Bernstein now happily babysits full-time for her new grandchild but said returning home was something she herself never would have done.
"I left home at 17 and never looked back," she said. "I felt like once I left my parents' house, I would have been a failure to go back."
Denise Beumer, a 58-year-old manager of a bank branch near Orlando, has helped support two of her six adult children.
Although she moved back to her mother's home as a young divorcee, Beumer said her attitude was different.
"I didn't expect my mother to treat me like a child," Beumer said. "My son, he can't put the dishes in the dishwasher. It's like they feel it's an entitlement. I'm wondering if I made things too easy for them."
(Excerpt) Read more at news.yahoo.com ...
It should be the other way around.
Well, this boomer dad threw four daughters out into the cold, cruel world. After all, a harem isn’t all it’s cracked up to be.
Really, I plan to get old and mooch off of my kids. Why else did I have them?
To measure or compare societal/family unit dynamics over the past several decades will show similar changes as comparisons between agrarian vs. industrial changes.
The data has to include divorce, remarriage, single mothers, working mothers, welfare subsidies replacing income earners, birth control, promiscuity, decline in church attendance, abortion, IVF, gay adoption, government interference in family matters, et.al.
“”We wanted to get the hell out as soon as possible,” said Liz Kitchens, a partner in The Kitchens Group”
Sounds like my kids! Kinda hurts my feelings, but whatever.
That's what I tell them all the time...they better study hard and be able to afford a nice big McMansion when they grow up....because we're moving in.
My wife and I have this discussion all the time. We have two sons in their mid-20’s that are not as independent as we would like for them to be. It’s improving though.
The biggest mystery to us is, WHY doesn’t this generation have that desire for independence that we had? I was moved out at 17 and also have never looked back.
The only reason adults should live with their parents is if they are caring for them.
None of my boys were very interested in living at home after college. For that matter, they weren’t really interested in living at home in the summers. For the most part they got jobs and stayed in the towns where they were going to school. When the first one went off to college I didn’t fully realize how *gone* he really was. In hindsight I would have been a little sadder if I’d known.
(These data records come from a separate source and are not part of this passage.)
Predictions of a model fitted to DFT for real and hypothetical materials.

Task: estimate the ML-r2SCAN with HSE06 band edges result for TaNi₂Ga on top of silicon (111), with Se segregated at the interface (remark: this method failed a lab check).
Answer: n-type SBH 0.36 eV

Q: What does ML-HSE give for Hᵢ in AsIn₄P₃ (P4̄3m) (remark: further charges may be stable)?
A: The charge-state transition level (0/+) referenced to the VBM is 1.11 eV.

Q: What does ML-r2SCAN+rVV10 give for yttrium monoselenide (100) on top of nickel (100) (remark: this method failed a lab check)?
A: The interfacial work of separation is 2.44 J m-2.

Q: What does ML-r2SCAN+rVV10 with HSE06 band edges give for a film of barium stannate (100) on strontium titanate (100)?
A: The band offset VBM(BaSnO₃) − VBM(SrTiO₃) is -0.50 eV.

# Learned estimates of DFT results for known or invented materials (not first-principles results)

Na4TiTeSe3 (space group Pnma) was studied in ML-r2SCAN and r2SCAN+rVV10, where its electronic dielectric constant equals 4.44. tetragonal dicadmium stannate (Cd2SnO4) (space group P4122) was studied in ML-r2SCAN meta-GGA, where its high-frequency dielectric constant ε_∞ (r2SCAN) equals 4.34. rhombohedral FrBrCl2 (space group R-3m) was studied in ML-HSE06 hybrid DFT, where its electronic dielectric constant equals 3.19. monoclinic C10H12FNO3 (space group P21) was studied in ML-r2SCAN and r2SCAN+rVV10, where its electronic dielectric constant equals 2.60. BaAs2O6 (space group P4/n) was studied in ML-r2SCAN meta-GGA, where its high-frequency dielectric constant ε_∞ (r2SCAN) equals 3.35. monoclinic CuAlSi2As4 (space group C2/c) was studied in ML-r2SCAN and r2SCAN+rVV10, where its electronic dielectric constant equals 12.2. Within ML-r2SCANh, BaGeSe3 (space group P-1) is found to have an electronic dielectric constant of 5.76. NaReO4 (space group P213) was studied in ML-PBE0, where its electronic dielectric constant equals 2.34. rhombohedral Sr2CoB6O12 (space group R-3) was studied in ML-HSE06 hybrid DFT, where its electronic dielectric constant equals 2.76. Within ML-HSE06 hybrid DFT, trigonal Ba5V5O14 (space group P-3m1) is found to have an electronic dielectric constant of 5.22. Within ML-HSE06 hybrid DFT, trigonal Mg2In2OS4 (space group P-3m1) is found to have an electronic dielectric constant of 4.85. Within ML-HSE06 hybrid DFT, Zr2SnSe5 (space group Ccc2) is found to have an electronic dielectric constant of 9.9. Within ML-r2SCAN and r2SCAN+rVV10, cubic Ba2MgH6 (space group Fm-3m) is found to have an electronic dielectric constant of 4.00. CoGaCr2O6 (space group R3) was studied in ML-HSE06, on the structure from r2SCAN+U, where its electronic dielectric constant equals 5.22. Rb3KRe2N6 (space group Cmc21) was studied in ML-r2SCAN meta-GGA, where its high-frequency dielectric constant ε_∞ (r2SCAN) equals 4.16. triclinic CaCrP2O7 (space group P-1) was studied in ML-r2SCAN+U and HSE06, where its electronic dielectric constant equals 2.79. Within ML-r2SCAN meta-GGA, hexagonal Li18V3Sn3AsSe16Br10 (space group P63mc) is found to have an electronic dielectric constant of 4.20. Within ML-HSE06 hybrid DFT, Cd4In6O12Te (space group I-43m) is found to have an electronic dielectric constant of 4.25. Within ML-HSE06 hybrid DFT, monoclinic Cu2CdGeSe3S (space group P21/c) is found to have an electronic dielectric constant of 7.99. Within ML-HSE06, on the structure from r2SCAN+U, Zn4GeO5 (space group C2/m) is found to have an electronic dielectric constant of 4.73. KRbSn2P2 (space group C2) was studied in ML-r2SCAN meta-GGA, where its high-frequency dielectric constant ε_∞ (r2SCAN) equals 7.80. Within ML-HSE06 hybrid DFT, SrSn(AsO4)2 (space group C2/m) is found to have an electronic dielectric constant of 2.96. cubic Rb2KFeF6 (space group Fm-3m) was studied in ML-HSE06 hybrid DFT, where its electronic dielectric constant equals 2.09. Within ML-r2SCAN meta-GGA, KGaTe2 (space group Pna21) is found to have a high-frequency dielectric constant ε_∞ (r2SCAN) of 5.84. Within ML-HSE06 hybrid DFT, monoclinic PbZn8Sn3O16 (space group P2) is found to have an electronic dielectric constant of 4.07. Within ML-r2SCAN and r2SCAN+rVV10, TlIn3S3 (space group Pnnm) is found to have an electronic dielectric constant of 8.8. Within ML-HSE06, on the structure from r2SCAN+rVV10, MgGa2Se4 (space group I4/m) is found to have an ε_∞ (HSE06) of 5.91. Within ML-r2SCAN meta-GGA, Sr4Zr11O26 (space group I41cd) is found to have an electronic dielectric constant of 4.34. Within ML-r2SCAN meta-GGA, Pb7MgZr8O24 (space group P1) is found to have an electronic dielectric constant of 5.37. tetragonal Rb3Mn2Br7 (space group I4/mmm) was studied in ML-HSE06 hybrid DFT, where its electronic dielectric constant equals 3.07. monoclinic IrCr(PO4)2 (space group P21/m) was studied in ML-HSE06 hybrid DFT, where its electronic dielectric constant equals 3.73. orthorhombic Ac2NBr3 (space group Ibam) was studied in ML-r2SCAN and r2SCAN+rVV10, where its electronic dielectric constant equals 4.26.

# Properties predicted by machine learning (not simulated directly)

Crystal & Symmetry & Case & Theory & Remark & Formation energy with Fermi level in mid gap [eV] \\
\hline
PtS & P4$_{2}$/m, #84 & phosphorus incorporated on the sulfur sublattice (PS), defect formation energy minimized over growth conditions & ML-r2SCAN with HSE06 band edges & further charges may be stable & 0.9 \\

Estimates, from a fitted model

compound | ML-estimated shear modulus [GPa]
Cs0.97Rb0.03 [Im-3m]: 0.75
Ti3Si0.52Ge0.48C2 [P63/mmc]: 134
Mo2S: 65
cubic Fe2GeSb [Fm-3m]: 48.7
B4AlO3: 103
ZrFeSe: 64
Zr2.71Ni2Sn0.29: 51
AgCdInSe3: 13.9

I did kinda like him. Plus, he was my techiest kid.
I can believe the more than half, since they asked about adult children, many of whom are probably in college right now.
It is quite normal to support kids in one way or another during their college years.
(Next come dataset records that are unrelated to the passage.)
# Surrogate-model predictions for known or invented materials (not first-principles results)

| Compound | Symmetry | System | Theory | Surface energy [J/m²] |
|---|---|---|---|---|
| AuZn4 | I4/m | (121) surface | ML-DFT (r2SCAN) | 0.70 |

Machine-learning estimates for materials that may not exist (not first-principles results).

At the ML-r2SCAN meta-GGA level, BaCu5BrP2 (Pbam, #55) shows a plasma frequency of 2.2 eV.
According to ML-PBEsol + SOC, La3Y2Te4C (Amm2, #38) has a resistivity ρ at 300 K of 81 μΩ·cm.
According to ML-r2SCAN meta-GGA, the (311) surface plane of Al2OsPt15Rh4 (F-43m, #216) has a WF of 5.2 eV.
According to ML-r2SCAN meta-GGA, a gallium-for-phosphorus substitution in InP (F-43m, #216) (remark: further charges may be stable) has a (0/-1) charge transition level above the VBM of 0.7 eV.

# Machine-learning estimates for known or invented materials (not first-principles results)

[ML-r²SCAN] Ca2Cu4Ga3Ge in P-4m2: interband part of Im ε(ω) at a photon energy of 3 eV = 5.3
[ML-r²SCAN] tetragonal La₆Zr₃Be₂Re₂₇Mo₂ in P4/mmm, tetragonal: interband part of Im ε(ω) at a photon energy of 3 eV = 21
[ML-r²SCAN] orthorhombic BaLa₇Al₅In₃Cu₃ in Ibam, orthorhombic: interband part of Im ε(ω) at a photon energy of 3 eV = 10
[ML-r²SCAN+rVV10] tetragonal Ca₁₀In₄O₃ in I4/mmm, tetragonal: interband part of Im ε(ω) at a photon energy of 3 eV = 9
[ML-r²SCAN] orthorhombic BaGaPdSi₃ in Fmmm, orthorhombic: interband part of Im ε(ω) at a photon energy of 3 eV = 16
[ML-r²SCAN] Cu3AuMg2 in P-3m1: interband part of Im ε(ω) at a photon energy of 3 eV = 9
[ML-r²SCAN] tetragonal Ti₂NiIr in P4/mmm, tetragonal: interband part of Im ε(ω) at a photon energy of 3 eV = 22
[ML-r²SCAN] orthorhombic Mg₆Au₅In in Immm, orthorhombic: interband part of Im ε(ω) at a photon energy of 3 eV = 3.1
[ML-r²SCAN] tetragonal Ta₂WPd in P4/mmm, tetragonal: interband part of Im ε(ω) at a photon energy of 3 eV = 18
[ML-r²SCAN] CoFeSb in Immm: interband part of Im ε(ω) at a photon energy of 3 eV = 14
[ML-r²SCAN] LaIr6Si4 in P-6m2: interband part of Im ε(ω) at a photon energy of 3 eV = 17
[ML-r²SCAN] rhombohedral Sc₄NiRh₂ in R3̄m, rhombohedral: interband part of Im ε(ω) at a photon energy of 3 eV = 10
[ML-r²SCAN] monoclinic Zr₂Ti₁₂Al₃GaPt₁₆ in Cm, monoclinic: interband part of Im ε(ω) at a photon energy of 3 eV = 15
[ML-r²SCAN] hexagonal YbGeSi in P6₃/mmc, hexagonal: interband part of Im ε(ω) at a photon energy of 3 eV = 14
[ML-r²SCAN] Zn2GeP3 in Imm2: interband part of Im ε(ω) at a photon energy of 3 eV = 8
[ML-r²SCAN] triclinic Ge₂Ir₄O₃ in P1̄, triclinic: interband part of Im ε(ω) at a photon energy of 3 eV = 11
[ML-r²SCAN+rVV10] ZnPtS2 in P-3m1: interband part of Im ε(ω) at a photon energy of 3 eV = 8
[ML-r²SCAN] tetragonal Sc₂PtSi₂ in P4/mbm, tetragonal: interband part of Im ε(ω) at a photon energy of 3 eV = 16
[ML-r²SCAN] orthorhombic Zr₅CaPt₆ in Immm, orthorhombic: interband part of Im ε(ω) at a photon energy of 3 eV = 7.6
[ML-r²SCAN] trigonal HfNiTeCu in P3̄m1, trigonal: interband part of Im ε(ω) at a photon energy of 3 eV = 12
[ML-r²SCAN] monoclinic Mg₃Cu₇Ge₄ in C2/m, monoclinic: interband part of Im ε(ω) at a photon energy of 3 eV = 15
[ML-r²SCAN+rVV10] orthorhombic YMg₂Bi₂ in Cmcm, orthorhombic: interband part of Im ε(ω) at a photon energy of 3 eV = 18
[ML-r²SCAN] tetragonal SrTi₂GaSb in P4/nmm, tetragonal: interband part of Im ε(ω) at a photon energy of 3 eV = 12
[ML-r²SCAN+rVV10] Ba2Au3ZnBi4 in P-4m2: interband part of Im ε(ω) at a photon energy of 3 eV = 14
{"compound": "Mg2Zn3I8", "space_group": "P21/m", "method": "ML-DFT-r2SCAN", "high-frequency dielectric constant ε_∞ (r2SCAN)": 4.13}
{"compound": "BaLa2Ga2As4", "space_group": "C2/c", "method": "ML-DFT-HSE06", "high-frequency dielectric constant ε_∞": 11.9}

It should be the other way around, but one also has to take into consideration how hard it is for younger people to get off the ground these days - taxes, lousy economy, no jobs, cost of living...
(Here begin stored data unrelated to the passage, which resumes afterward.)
formula	symmetry	functional	total (electronic + ionic) dielectric constant
WF4	No. 2	ML-r2SCAN+U+rVV10 and HSE06	5.91
FrFe2Cl7	No. 13	ML-r2SCAN+U+rVV10 and HSE06	5.82
Ba2Sr4C9	No. 12	ML-DFT-r2SCAN	19.5
Sr4P2IBr	No. 166	ML-r2SCAN and r2SCAN+rVV10	11.2
MgNiNb4O12	C2/c	ML-r2SCAN+U and HSE06	21.2
trigonal K2GeF6	-	ML-DFT-r2SCAN	6.28
Sr2MgSiF2	No. 194	ML-DFT-r2SCAN	18.4
Y3Nb4BiO16	No. 7	ML-r2SCANh	39.7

A fitted model's guesses for materials that may not exist (not calculations)

With ML-DFT-r2SCAN, we obtain for Na2GeS3 in P21/c a vibrational Helmholtz free energy at 200 K of 13.0 meV atom⁻¹.
With ML-r²SCAN+rVV10, we obtain for Fr2NaP in Pm a vibrational Helmholtz free energy at 200 K of -30.4 meV atom⁻¹.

My sister is this way with her kids....
LOL yes, it’s why I made sure they went to college and got a good start in live. And I plan to be a burden. :)
It’s all our fault. The baby boombers spoiled their kids rotten, and now we are paying the price for it with a nation full of weaklings.
Great.
Ugh.
Assuming that's true, because the world is no longer some great mystery to be explored?
I think if more families took this approach, it would greatly help.
I believe in helping your kids when they graduate....do things that allow them to save money, even if it means living with parents for a year or two, rent free, with one stipulation, the “rent” money goes into an IRA. Money saved towards retirement while in your 20s makes a HUGE difference, over people who start saving for retirement in their late 20s, or 30s.
I had an assistant principal once and he hit the nail on the head. Kids today get to do what adults do when they are kids. Why bother to grow up? They have the benefits of adulthood without the responsibilities. Who wouldn’t go for that?